The venue has been seeing a mix of customers, which is exactly what the founders intended. Patrons are of all ages, from groups of seniors to field trips from local schools, including several special-ed classrooms (these groups helped to test the course for accessibility and safety). People who worked in the American Can Company 40 years ago have also dropped by, impressed and tickled by how the space has changed. Can Can is open to everyone until 9:00 p.m., after which it converts to a 21-plus space. Kids also must be at least five years old to play minigolf, in order to protect the art installations and ensure the safety of all golfers.
For those who aren’t able to or don’t wish to golf, Can Can Wonderland has plenty of other entertainment to offer.
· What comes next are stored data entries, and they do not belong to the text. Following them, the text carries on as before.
# Machine-learning estimates for materials that may not exist

* VRuAs (vanadium ruthenium arsenide) (F4̄3m, cubic), sulfur-for-arsenic substitution (S_As), in the growth regime where the defect forms most readily: ML-r²SCAN with HSE06 band edges (remark: further charges may be stable) formation energy (charge 0, Fermi level at VBM) 2.17 eV
* Ho₃Zn₉CuIr₃ intermetallic (I4/mcm, tetragonal): ML-r²SCAN real part of the dielectric function at 633 nm -5.9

A fitted model's guesses for possibly hypothetical materials (not first-principles results):

Crystal, Space group, Case, Functional, Remark, Result
monoclinic RbAuPbSe₃, C2/m, -, ML-r²SCAN+rVV10, -, estimated bandgap energy 0.68 eV
"amorphous Al₂O₃-In₂O₃-HfO₂ (30.5 mol% HfO₂ and 20.3 mol% In₂O₃, balance Al₂O₃)", -, -, ML-r²SCAN+rVV10, a learned potential made the glass, Young's modulus E 140 GPa
triclinic C₁₂H₁₈O₇, P1̄, -, ML-r2SCAN meta-GGA, -, effective mass of holes 12.8 m_0
Ir₃Fe gate on amorphous SiO₂, -, -, ML-r2SCAN meta-GGA, a learned potential made the glass; this method failed a lab check, gate electrode EWF 4.82 eV
monoclinic Cs₈Co₄CuSe₈S₆ (011), P2₁/c, -, ML-r²SCAN+rVV10, -, E_surf 0.27 J/m2
hexagonal TlPa₇O₁₉ (101̄1), P6̄c2, -, ML-r2SCAN meta-GGA, -, ionization potential (IP) 6.67 eV
hexagonal HgWSe₂, P6̄m2, "neutral vacant selenium site, Se-rich", ML-r²SCAN+rVV10, -, formation energy E_f 3.13 eV
triclinic Pd₃Ag₆Au₂, P1̄, -, ML-r2SCAN meta-GGA, -, estimated bandgap energy 0.00 eV
trigonal La₂Pt₆Au, P3̄m1, -, ML-r2SCAN meta-GGA, -, Drude plasma frequency 3.28 eV
hexagonal K₂NaCr₃Fe₂Se₇, P6₃/m, -, ML-r2SCAN meta-GGA, without LO-TO splitting, highest Γ-point phonon frequency 298 cm-1
tetragonal Ag₇Cd₄AuSi₄S₁₆ (100), I4̄, from the bulk band edges, ML-r2SCAN meta-GGA, -, ionization potential (IP) 5.90 eV
LiYMg2Cd4Te8, P-3m1, -, ML-r²SCAN+rVV10, -, average electron effective mass 0.32 m_0
Na2TeH2SeO8, P-1, (11-1) surface, ML-r²SCAN+U, -, E_surf 0.31 J/m2
Sr2Cu(BO3)2, C2/m, -, ML-r2SCAN meta-GGA, -, modulus of elasticity in shear 36.4 GPa
orthorhombic Hf₂Ir₅Ge, Pbam, -, ML-r2SCAN meta-GGA, -, enthalpy of formation -0.87 eV atom⁻¹
Pt₃Sn/diamond(110) interface, -, -, ML-r²SCAN with HSE06 band edges, this method failed a lab check, Ec − EF at the interface 4.08 eV
tetragonal DyAsSe₄, I4₁/acd, -, ML-HSE06 hybrid DFT, 4f levels left out, estimated bandgap energy 1.51 eV
triclinic Nb₃Fe₂Cu₄As₂PO₂₁, P1̄, -, ML-r2SCAN meta-GGA, -, effective mass of holes 24.4 m_0
TlSmMo2O8, P4/nnc, "(100) surface, from the bulk band edges", ML-HSE06 hybrid DFT, 4f levels left out, ionization potential (IP) 8.20 eV
ScPd₂Ga/diamond(111) interface, -, -, ML-r2SCAN meta-GGA, -, γ_int 3.19 J/m2
YBi3(AsO4)4, P-4, -, ML-r²SCAN+rVV10, -, effective mass of holes 1.75 m_0
trigonal SrRu₂O₆, P3̄1m, -, ML-PBEsol+U, -, static εr 19.8
amorphous Sb₃₉Te₃₀Se₁₂Si₁₀Al₉, -, -, ML-r²SCAN+D3, a learned potential made the glass, estimated Eg (without band tails) 1.19 eV
crystalline HfMo on amorphous HfO2, -, -, ML-r2SCAN meta-GGA, a learned potential made the glass, work of separation with slabs frozen at the interface geometry 3.69 J/m2
"amorphous SiO₂-K₂O-Na₂O (19.6 mol% K₂O and 15.5 mol% Na₂O, balance SiO₂)", -, -, ML-r²SCAN+rVV10, a learned potential made the glass, Young's modulus E 39.2 GPa
Sb, R-3m, dilute P solute, ML-r²SCAN+rVV10, -, dissolution energy from the elemental solute 0.44 eV
orthorhombic TiSnO₄, Cmmm, -, ML-PBE0, -, static εr 45.1
rhombohedral KZnF₃, R3c, -, ML-r2SCAN meta-GGA, -, estimated bandgap energy 4.80 eV
rhombohedral ScZnGaO₄ (112̄0), R3m, -, ML-RPBE, -, RPBE adsorption energy of OH 1.34 eV
triclinic Zn₇SnTa₁₆O₄₈, P1̄, -, ML-r²SCAN+U, -, modulus of elasticity in shear 74 GPa
cubic Zr₄Ba₂N (111), Fd3̄m, -, an ML model of the study of adsorption in HSE06 (starting from r²SCAN's structures), -, HSE06 adsorption energy of H -1.12 eV
orthorhombic Sr₂SnS₄, Ama2, tin-site indium, ML-r²SCAN+rVV10 with HSE06 band edges, further charges may be stable, E(-/0) - E_VBM 0.93 eV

Properties predicted by machine learning for materials that may not exist

We ran ML-r2SCAN+U+rVV10 and HSE06 on BaO(SO3)·H2O (P-1) and found that its total (electronic + ionic) dielectric constant is 7.
When Pb3S2Se (I4/mmm) is calculated with ML-r2SCAN and r2SCAN+rVV10, the total (electronic + ionic) dielectric constant is 181.
We ran ML-r2SCAN and r2SCAN+rVV10 on Ba3H38K11Lu3Mg6 (I2_13) and found that its total (electronic + ionic) dielectric constant is 10.
We ran ML-r2SCAN meta-GGA on Ca3Al2O6 (tricalcium aluminate) (R-3c) and found that its total (electronic + ionic) dielectric constant is 13.
When ordered CaTe0.5S0.5 (P6_3/mmc) is calculated with ML-r2SCAN+rVV10, the total (electronic + ionic) dielectric constant is 12.
When AgSb2F12 (P-1) is calculated with ML-r2SCAN+rVV10 and HSE06, the total (electronic + ionic) dielectric constant is 4.8.
We ran ML-r2SCAN meta-GGA on Ag2Ga2TeSe3 (C2) and found that its total (electronic + ionic) dielectric constant is 11.
We ran ML-r2SCAN and PBEsol+U on Sr2TmBiO6 (R-3) and found that its total (electronic + ionic) dielectric constant is 21.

Estimates, from a fitted model

# ML-estimated bulk modulus [GPa]; ML-estimated thermal conductivity [W/(m K)]; ML-estimated atomic volume [Å^3]
VFeWO7 is 80 2.4 14.2
PbBiO2N is 83 2.0 15.7
TbIrP5 is 136 7.1 17.4
Sm2Ru4O11 is 178 4.5 11.9
Ba3S4 is 39.6 1.0 29
Ba2Be4TiP4O18 is 75 3.2 12.2
Eu0.96Er0.04 is 11.8 1.4 47
Tl3Sn2Pb6Br23 is 17.6 0.29 33
S0.7NO0.3 is 10.9 2.7 15.9
CoSb4 is 86 7.2 24
BaNbTe3 is 37.9 0.9 32
Ta0.05Lu0.95B is 121 23 15.4
Im-3 K(RuSb3)4 is 94 2.3 24
Ir0.8Ru0.2O1.96 is 295 66 10.6
Ba0.95Cs0.05F is 39.3 16 26
Ba(ReO4)2 is 29.5 1.8 16.4
Cu0.85Cr0.15F2 (P4_2/mnm, no. 136) is 69 2.3 12.0
TmNO4 is 90 3.5 11.7
Sc2Sn2O7 is 206 3.3 11.6
ZnCuO2 is 125 6.4 10.8
Nb0.4Mo0.6B2 is 289 61 8.7
La2AlAg9 is 79 17 20
MgCu is 69 200 15.5
Sm2Ge2O7 is 139 2.6 13.2
PbFe3Te4 is 31.9 1.4 25
Li0.75Ag0.25FeO2 is 136 3.9 10.2
Nd2As3H5O10 is 49.9 1.3 12.3
NaCdFe2F7 is 74 1.8 12.8
Sm1.9Bi0.1Sn2O7 (Fd-3m, no. 227) is 196 3.0 13.2
InCe is 52 6.4 30
BaCdYAs3O7 is 56 1.2 16.7
YOs4As12 is 146 3.5 18.0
| crystal | space group | system | theory | surface formation energy [J/m²] |
|---|---|---|---|---|
| Fr<sub>2</sub>AgYBr<sub>4</sub>Cl<sub>2</sub>(116) surface | I4/mmm, no. 139 | - | ML-r²SCAN+rVV10 | 0.30 |
| Sc<sub>6</sub>MnPt(221) surface | Pm-3, no. 200 | - | ML-r2SCAN | 1.38 |
| La<sub>2</sub>RhCu<sub>2</sub>(021) surface | Cmcm, no. 63 | - | ML-r2SCAN | 0.91 |
| Mg<sub>4</sub>Zr<sub>2</sub>Ni<sub>3</sub>Pt<sub>3</sub>(001) surface | P4mm, no. 99 | - | ML-r2SCAN | 1.35 |
| SrRh<sub>3</sub>As<sub>2</sub>(001) surface | C2/m, no. 12 | - | ML-r2SCAN | 1.16 |
| NaFeP2O6F2 | P21/c | (311) surface | ML-r²SCAN+U | 0.60 |
| Zn<sub>2</sub>AuInO<sub>4</sub>(0001) surface | P-6m2, no. 187 | - | ML-r2SCAN | 1.30 |
| WSb<sub>2</sub>O<sub>6</sub>(102) surface | Pc, no. 7 | - | ML-r2SCAN | 0.55 |
| LiY<sub>3</sub>Cu<sub>5</sub>Bi<sub>2</sub>(021) surface | Cm, no. 8 | - | ML-r2SCAN | 1.01 |
| Y<sub>6</sub>Zn<sub>2</sub>In(103) surface | Immm, no. 71 | - | ML-r2SCAN | 1.16 |
| SrSc<sub>2</sub>Hf<sub>4</sub>S<sub>12</sub>(001) surface | C2/m, no. 12 | - | ML-r2SCAN | 0.33 |
| CsTl<sub>3</sub>Sn<sub>4</sub>TeS<sub>5</sub>(20-1) surface | P2<sub>1</sub>, no. 4 | - | ML-r²SCAN+rVV10 | 0.29 |
| W2FeNi6 | C2/m | (310) surface | ML-r2SCAN | 2.66 |
| Hf<sub>2</sub>Al(210) surface | Pnma, no. 62 | - | ML-r²SCAN+rVV10 | 2.15 |
| CuHgSnPO2 | C2221 | (010) surface | ML-r2SCAN | 0.30 |
| TbMoO4Cl | C2/m | (31-2) surface | ML-r²SCAN+rVV10 | 0.58 |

Estimates, from a fitted model

For each compound: ML-estimated bulk modulus [GPa]; ML-estimated thermal conductivity [W/(m K)]; ML-estimated volume per atom [Å³ per atom]; ML-estimated formation enthalpy per atom [eV atom⁻¹]; ML-estimated Young's modulus E [gigapascals]
Cs$_2$ZrTe$_3$O$_{12}$: 70 2.12 16.0 -1.82 99
Mg$_{0.19}$Fe$_{0.81}$O: 155 5.4 10.0 -1.79 162
Mn0.1Zn0.9Se: 64 4.62 23 -0.85 68
CsSi$_2$I$_8$Br: 9.6 0.442 42 -0.71 12.4
Al5Fe2Te2: 70 4.30 18.4 -0.35 101
Mg$_2$Sb$_2$Te$_5$: 34.0 0.94 30 -0.50 48.3
SmCoN$_3$: 137 6.7 12.6 -0.58 162
Pr4PtS: 61 2.07 28 -1.15 61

Output of a DFT surrogate for materials that may not exist

When Zn3PdBa [#107] is calculated with ML-r2SCAN meta-GGA, the elastic constant C66 is 5.6 GPa.

We ran ML-r2SCAN+rVV10 on C8Cl7EuO9Se [#2] and found that its elastic constant C66 is 6.5 GPa.

When Ga4Co5Mn [#12] is calculated with ML-r2SCAN meta-GGA, the elastic constant C66 is 115.4 GPa.

We ran ML-r2SCAN meta-GGA on Ag2Ni9Co4Al10 [#2] and found that its elastic constant C66 is 96.9 GPa.

When MoRb2Cl4 [#139] is calculated with ML-r2SCAN+U+rVV10, the elastic constant C66 is 5.8 GPa.

When Ni2Ca3S7 [#19] is calculated with ML-r2SCAN+U, the elastic constant C66 is 28.2 GPa.

When W3Cr3YSm2Ca3O18 [#7] is calculated with ML-r2SCAN+U, the elastic constant C66 is 96.2 GPa.

We ran ML-r2SCAN meta-GGA on AlAu5Zn4 [Amm2] and found that its elastic constant C66 is 40.2 GPa.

Li$_3$Sc$_3$TiSe$_8$ in R$\bar{3}$m by ML-r2SCAN+rVV10, without spin-orbit coupling, over all directions -> mean electron mass 1.24 electron masses
Rb$_2$PtS$_2$ in Immm by ML-r2SCAN+rVV10 -> mean electron mass 0.87 electron masses
LiAgIn$_2$S$_4$ in I$\bar{4}$ by ML-r2SCAN+rVV10 -> mean electron mass 0.242 electron masses
Gd$_3$As$_3$Se$_4$S$_8$ in P1 by ML-r2SCAN -> mean electron mass 0.93 electron masses
Cs3MnCl5 in I4/mcm by ML-r2SCAN+U+rVV10 -> mean electron mass 13.2 electron masses
NiTiTeO6 in P-31c by ML-r2SCAN+U -> mean electron mass 1.39 electron masses
Sc$_3$TlMo$_2$O$_{12}$ in I4$_1$/a by ML-r2SCAN -> mean electron mass 1.92 electron masses
Bi$_2$Sb$_2$Te$_3$Se$_3$ in P6$_3$/mmc by ML-r2SCAN -> mean electron mass 0.170 electron masses
K$_2$LiTlBr$_6$ in Fm$\bar{3}$m by ML-r2SCAN+rVV10 -> mean electron mass 0.33 electron masses
CsPbZnCl5 in C2/c by ML-r2SCAN+U+rVV10 -> mean electron mass 0.95 electron masses
CsRbFeH$_2$F$_3$ in P2$_1$/c by ML-r2SCAN -> mean electron mass 31 electron masses
Y$_2$Zr$_2$S$_7$ in Imm2 by ML-r2SCAN -> mean electron mass 0.63 electron masses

formula; space group; functional; remark; result
(01-12)-oriented rhombohedral AuPt3Sr8 surface; No. 148; ML-r2SCAN meta-GGA; -; surface formation energy 0.51 J/m²
tetragonal PbTiO3(100)/orthorhombic FeP2(101) stack; -; ML-r2SCAN+rVV10; this method failed a lab check; ideal work of separation (W_sep) 1.60 J/m²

Hf$_2$NaN$_3$ in P$\bar{3}$m1, no. 164, (0001)-oriented surface by ML-r²SCAN -> surface energy γ 1.27 J m⁻²
monolayer HfSe2 on Mg(10-10) by ML-r2SCAN+rVV10 with HSE06 band edges (remark: this method failed a lab check) -> electron barrier height 0.16 eV
Ga$_7$USc$_3$ in Cmcm, no. 63 by ML-r²SCAN -> Drude plasma frequency 2.21 eV
Ta$_{12}$RuBi$_3$O$_{36}$ in P4/mmm, no. 123 by ML-r²SCAN -> incompressibility 207 GPa
a-Sn$_{0.8}$Ge$_{0.2}$O$_2$ on a GaN substrate by ML-r2SCAN with hybrid band edges (remark: a learned potential made the glass; this method failed a lab check) -> conduction-edge offset (Sn$_{0.8}$Ge$_{0.2}$O$_2$ relative to GaN) -1.01 eV
Al-Bi-O glass (cation ratio Al:Bi = 61:39) by ML-r2SCAN with HSE06's shift (remark: a learned potential made the glass; this method failed a lab check) -> predicted Tauc gap 3.78 eV
Co2Ga4O9 in C2/m by ML-r²SCAN -> shear modulus of elasticity 92 GPa
film of Rb$_2$Te (111) on AlN (11$\bar{2}$0) by ML-r2SCAN+rVV10 (remark: this method failed a lab check) -> separation work 0.38 J m⁻²
YSb in contact with Ga$_2$AsP (110) by ML-r²SCAN -> interfacial energy σ 0.41 J m⁻²
germanium zinc tin oxide glass (Ge$_{0.53}$Zn$_{0.37}$Sn$_{0.1}$O$_{1.63}$) by ML-r2SCAN+rVV10 (remark: a learned potential made the glass) -> Young's modulus of elasticity 79 GPa
R-3m NaInSe2(10-14) on Pm-3m KMgF3(100) by ML-r2SCAN+rVV10 with HSE06 band edges -> VBM of NaInSe$_2$ relative to KMgF$_3$ 4.33 eV
NiCr$_2$Hf$_2$GeO$_{10}$ in R3, no. 146 by ML-r²SCAN -> incompressibility 216 GPa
AgZr8 (Imm2) by ML-DFT-r2SCAN -> predicted energy band gap 0.00 eV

Predictions of a model fitted to DFT for known or invented materials (not calculations):

According to ML-r2SCAN, tetragonal Bi3 Cd1 In12 (P4/mmm, #123) has a largest intraband plasma frequency of 6.55 eV.
At the ML-r2SCAN level, tetragonal C1 Hf2 Ni1 Ti1 (P4/mmm, #123) shows a largest intraband plasma frequency of 2.93 eV.
According to ML-r²SCAN+rVV10, triclinic Ga3 Ir7 La14 Lu5 Te7 (P1, #1) has a largest intraband plasma frequency of 1.74 eV.
According to ML-r²SCAN+rVV10, Hf2VPt9 (P4/mmm) has a largest intraband plasma frequency of 3.08 eV.
According to ML-r2SCAN, tetragonal Ir4 Ru1 (I4/m, #87) has a largest intraband plasma frequency of 9.05 eV.
At the ML-r2SCAN level, tetragonal Ba1 Ge1 V3 (P4/nmm, #129) shows a largest intraband plasma frequency of 2.57 eV.
According to ML-r2SCAN, Sr3LaMg6Sc18Ag10 (P4mm) has a largest intraband plasma frequency of 2.67 eV.
At the ML-r2SCAN level, La5Mg5Ag3Ru2Au10 (F222) shows a largest intraband plasma frequency of 3.33 eV.
At the ML-r2SCAN level, Gd3Y3Co4Ni4Pd4 (R3m) shows a largest intraband plasma frequency of 2.70 eV.
According to ML-r2SCAN, orthorhombic Cu2 Ga1 La1 Ni1 (Imm2, #44) has a largest intraband plasma frequency of 5.37 eV.
At the ML-r2SCAN level, tetragonal B2 Rh5 Sc2 Ta1 (P4/mbm, #127) shows a largest intraband plasma frequency of 6.60 eV.
At the ML-r2SCAN level, Sc5Ir6Ga (Immm) shows a largest intraband plasma frequency of 2.29 eV.
At the ML-r2SCAN level, monoclinic Bi6 Hf1 P2 W3 (Cm, #8) shows a largest intraband plasma frequency of 4.29 eV.
At the ML-r²SCAN+rVV10 level, rhombohedral As3 S4 Sb1 Y8 (R3̄m, #166) shows a largest intraband plasma frequency of 4.35 eV.
According to ML-r2SCAN, hexagonal B1 Mn4 Y1 (P6/mmm, #191) has a largest intraband plasma frequency of 2.84 eV.
At the ML-r2SCAN level, monoclinic Fe12 P7 Zr2 (Pm, #6) shows a largest intraband plasma frequency of 1.24 eV.
At the ML-r2SCAN level, trigonal Al1 C1 N1 Zr3 (P3̄m1, #164) shows a largest intraband plasma frequency of 3.16 eV.
At the ML-r2SCAN level, trigonal Pd1 S6 Ti3 (P3̄1c, #163) shows a largest intraband plasma frequency of 2.04 eV.
According to ML-r2SCAN, Hf3Co4Al (R-3m) has a largest intraband plasma frequency of 3.12 eV.
According to ML-r2SCAN, hexagonal Ir6 Mg1 Si6 (P6/mmm, #191) has a largest intraband plasma frequency of 7.32 eV.
According to ML-r2SCAN, monoclinic Au5 Y5 Zn2 (C2/m, #12) has a largest intraband plasma frequency of 3.67 eV.
According to ML-r2SCAN, La2IrAgSb (P21/m) has a largest intraband plasma frequency of 2.91 eV.
At the ML-r2SCAN level, rhombohedral Cu1 Ni8 Y3 (R3m, #160) shows a largest intraband plasma frequency of 2.72 eV.
According to ML-r2SCAN, Ta6Mn4NiRh (Cmcm) has a largest intraband plasma frequency of 3.07 eV.
According to ML-r2SCAN, hexagonal Co6 Ge3 Mg2 Rh2 Ti9 (P6₃/mmc, #194) has a largest intraband plasma frequency of 2.11 eV.
According to ML-r2SCAN, trigonal Hf3 Mg2 (P3̄m1, #164) has a largest intraband plasma frequency of 3.71 eV.
At the ML-r2SCAN level, tetragonal Co2 Fe4 Ge1 Si1 (P4̄m2, #115) shows a largest intraband plasma frequency of 5.56 eV.
According to ML-r2SCAN, TaNi2Au (I-4m2) has a largest intraband plasma frequency of 4.06 eV.
At the ML-r2SCAN level, trigonal Hf2 Si3 Zr1 (P3̄m1, #164) shows a largest intraband plasma frequency of 3.21 eV.
At the ML-r2SCAN level, orthorhombic Al1 Ca2 Ru2 (Cmcm, #63) shows a largest intraband plasma frequency of 4.59 eV.
According to ML-r2SCAN, monoclinic Ba1 Cu2 Pd8 (C2/m, #12) has a largest intraband plasma frequency of 3.38 eV.
According to ML-r2SCAN, La6Be2CoN (I4/m) has a largest intraband plasma frequency of 2.57 eV.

Approximate values from a learned model for real and hypothetical materials (not simulated directly)

amorphous Ta58Hf22Ga20 oxide
functional: ML-r2SCAN+rVV10
remark: a learned potential made the glass
tensile modulus: 101 GPa

Na$_4$Ba$_2$SrAs$_4$ in Immm
functional: ML-DFT-HSE06
predicted band gap: 0.71 eV

BaSrCu$_2$O$_4$ in P-31m, strontium–barium anti-site defect pair, charge: 0
functional: ML-r2SCAN+U
energy required to interchange two atoms on nearby lattice sites: 0.12 eV

Ni (100) contact to ML phosphorene
functional: ML-r2SCAN+rVV10
unrelaxed interfacial cleavage energy: 4.22 J/m²

LaY$_2$Co$_6$ in P6/mmm
functional: ML-DFT-PBEsol
shear modulus μ: 39.2 GPa

Cd$_2$PtO$_4$ in I4/mmm
functional: ML-r2SCAN0
remark: without LO-TO splitting
highest-frequency Γ mode without LO–TO splitting: 693 cm⁻¹

largely disordered Tl on amorphous Al2O3
functional: ML-DFT-r2SCAN
remark: a learned potential made the glass; this method failed a lab check
effective workfunction Φ$_{eff}$: 3.75 eV

W$_2$C (010) (Pbcn)/4H SiC (11-20) interface
functional: ML-r2SCAN+rVV10
remark: this method failed a lab check
work of separation (WoS): 4.88 J/m²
Y14Zr5Ga10Pd21 (space group No. 139) / ML-r2SCAN / predicted band gap: 0.00 eV
HVO(AsO4) (space group No. 40) / ML-r2SCAN+U and HSE06 / static permittivity: 9.1
amorphous Fe48Sr39B13 oxide / ML-r2SCAN+rVV10 (remark: a learned potential made the glass) / Young's modulus: 60 GPa
Sr3GeO(100) [Pnma]/Cu2O(110) [Pn-3m], lattice match 2 / ML-r2SCAN+rVV10 with HSE06 band edges / valence offset (film less substrate): 1.59 eV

Within ML-r²SCAN, Pd6CuAl [I4/mmm] is found to have an rms band velocity at the Fermi level of 5.11 ×10⁵ m/s.

Within ML-r²SCAN, Ba5In2Al3Sn [P-6m2] is found to have a solar absorptivity of the opaque material of 48.7 %.

Within ML-r2SCAN+rVV10, Ge7H13ClBr2O [P-1] is found to have a universal anisotropic index of 1.63.

Within ML-r²SCAN, Sr3Sn4Ga2As6 [P2/m] is found to have a net magnetic moment μ of 0.000 μB per atom.

Li2NbVS4 [Pmma] was studied in ML-r2SCAN+rVV10, where its net magnetic moment μ equals 0.000 μB per atom.

Within ML-r²SCAN, Mg5TiF6 [Cmmm] is found to have a C13 of 55 GPa.

Within ML-r²SCAN, Mg8FeIn2 [Immm] is found to have an absorptive part of the interband relative permittivity at 1 eV of 38.2.

LaInSr2B2N2 [P4mm] was studied in ML-r²SCAN, where its volume-specific absorption cross-section σ_abs/V of a small sphere in H₂O (700–1350 nm) equals 9.7 μm²/μm³.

compound	symmetry	case	theory	tunnelling percent of conductivity
BaMn$_2$SnO$_6$	R3	temperature: 300 K	ML-r²SCAN+U	6
Y$_2$S$_3$	Pnma	temperature: 300 K	ML-DFT (r2SCAN)	8
RbMgInP$_2$	C2/m	temperature: 300 K	ML-r²SCAN+rVV10	4
Be$_3$Cu$_2$O$_4$Br$_2$	Pc	temperature: 300 K	ML-r²SCAN+rVV10	7
PbNiF$_6$	R-3	temperature: 300 K	ML-DFT (r2SCAN)	5
Ba$_5$Sb$_4$O$_{15}$	P-3m1	temperature: 300 K	ML-DFT (r2SCAN)	15
AgRa$_3$NbO$_6$	R-3c	temperature: 300 K	ML-DFT (r2SCAN)	28
SrAgLaS$_3$	P2$_1$/m	temperature: 300 K	ML-r²SCAN+rVV10	12
Ni$_6$BiB$_2$Sb$_3$O$_{18}$	P1	temperature: 300 K	ML-r²SCAN+U	10
Sr$_4$N$_2$HBr	R-3m	temperature: 300 K	ML-DFT (r2SCAN)	5
CsTmS$_2$	R-3m	temperature: 300 K	ML-DFT (r2SCAN)	2
KMnV$_2$O$_7$	C2	temperature: 300 K	ML-r²SCAN+U	27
{"compound": "CsErP2O7", "space_group": "P2_1/c", "method": "ML-DD-RSH-CAM with spin-orbit coupling", "remark": "4f levels left out", "estimated band gap [eV]": 9.7}
{"compound": "Rb2NiS2", "space_group": "Immm", "method": "ML-HSE06", "estimated band gap [eV]": 2.5}
{"compound": "BaAg7F12", "space_group": "Cm", "method": "ML-HSE06", "estimated band gap [eV]": 0.6}
{"compound": "Na2ZnSiSe4", "space_group": "P4/nbm", "method": "ML-HSE06", "estimated band gap [eV]": 2.8}
{"compound": "RuSb16Si16In47", "space_group": "P1", "method": "ML-HSE06", "estimated band gap [eV]": 0.1}
{"compound": "Rb2NbTeCl5", "space_group": "I4mm", "method": "ML-HSE06", "estimated band gap [eV]": 1.7}
{"compound": "Mn3OF5", "space_group": "C2/m", "method": "ML-HSEsol", "estimated band gap [eV]": 1.9}
{"compound": "TiBe4Si9N16", "space_group": "I422", "method": "ML-HSE06", "estimated band gap [eV]": 3.8}
{"compound": "Sr2ScRuO7", "space_group": "P3m1", "method": "ML-HSE06", "estimated band gap [eV]": 0.5}
{"compound": "DyTe2S", "space_group": "Cmcm", "method": "ML-HSE06", "remark": "4f levels left out", "estimated band gap [eV]": 0.0}
{"compound": "Cs3ScBi2Se6", "space_group": "C2/m", "method": "ML-HSE06", "estimated band gap [eV]": 2.3}
{"compound": "Ca2NdRuO6", "space_group": "Pc", "method": "ML-HSE06", "remark": "4f levels left out", "estimated band gap [eV]": 2.9}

formula  space group  theory  mean atomic volume [A^3/atom]
MnNb2Ir intermetallic  F-43m  ML-r²SCAN  16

Neural-network predictions for known or invented materials (not first-principles results):

ML-r²SCANh run on Gd₂Zn₂O₅ [I4̄2d, No. 122] finished: ε_∞ = 4.1
ML-DFT-r2SCAN run on Sr₂HfO₄ [P4₂/ncm, No. 138] finished: ε_∞ = 3.8
ML-DFT-r2SCAN run on rhodium(III) oxide hydroxide [R3m, No. 160] finished: electronic dielectric permittivity ε_el (r2SCAN meta-GGA) = 7.0
ML-DFT-HSE06 run on lithium chromite [P3̄m1, No. 164] finished: ε_∞ = 4.2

La2SeTeF2 [No. 99]
functional: ML-r²SCAN shifted to the HSE06 gap
direct-transition absorption coefficient α(589 nm): 0.8 per μm

C4H2PdN2O5S [No. 4]
functional: ML-r²SCAN+rVV10 shifted to the HSE06 gap
direct-transition absorption coefficient α(589 nm): 0.0 per μm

Antique pinball machines line the boardwalk, along with a cardboard crafting station where aspiring artists learn to create helmets, swords, and suits of armor out of repurposed cardboard. A ping-pong table marks the end of the boardwalk.
Can Can may yet be young, but its founders are already thinking about expansion and growth. The current kitchen is somewhat small, and there are plans to put in a full kitchen to allow for catering and private events. Jennifer mentions a memorable submission for “car-aoke,” repurposing an old car with a karaoke machine inside so that you and your friends can sit on the boardwalk, singing karaoke while other patrons walk by. A rooftop minigolf installation is also in the works, to take advantage of the generous outdoor space and spectacular view of the Minneapolis skyline. The next piece in the works, however, is the Human Foosball Court, first introduced by Chris at Northern Spark in 2014. Jennifer explains that the group doesn’t ever really want to be done: “We always want to be expanding, and building, growing it into a really fun place where literally everyone can have a good time.”
Even before any of the planned expansions, there is plenty to enjoy and love about the current state of Can Can Wonderland. The minigolf holes are gorgeous and amazing. The drinks are delicious, the staff is friendly, and almost any available space is given over to some type of artwork. Murals adorn hallway and restaurant walls—–a particularly gorgeous piece by a local 15-year-old artist is the first thing you see upon reaching the entrance. There are also multiple performance spaces scattered throughout, and the World’s Most Dangerous Polka Band (formerly of Nye’s Polanaise) graces the main stage on some Saturday nights. Can Can is aware of the highly desirable open space and real estate it occupies and has plenty of ideas for upcoming events: adult masquerade parties, a steampunk-style fashion show, something for Comic-Con. “People might come for the mini-golf,” Jennifer says, “but then they might stumble upon a performance that they might not have sought out on their own, and then they become interested and engaged.” And that’s the mission in a nutshell.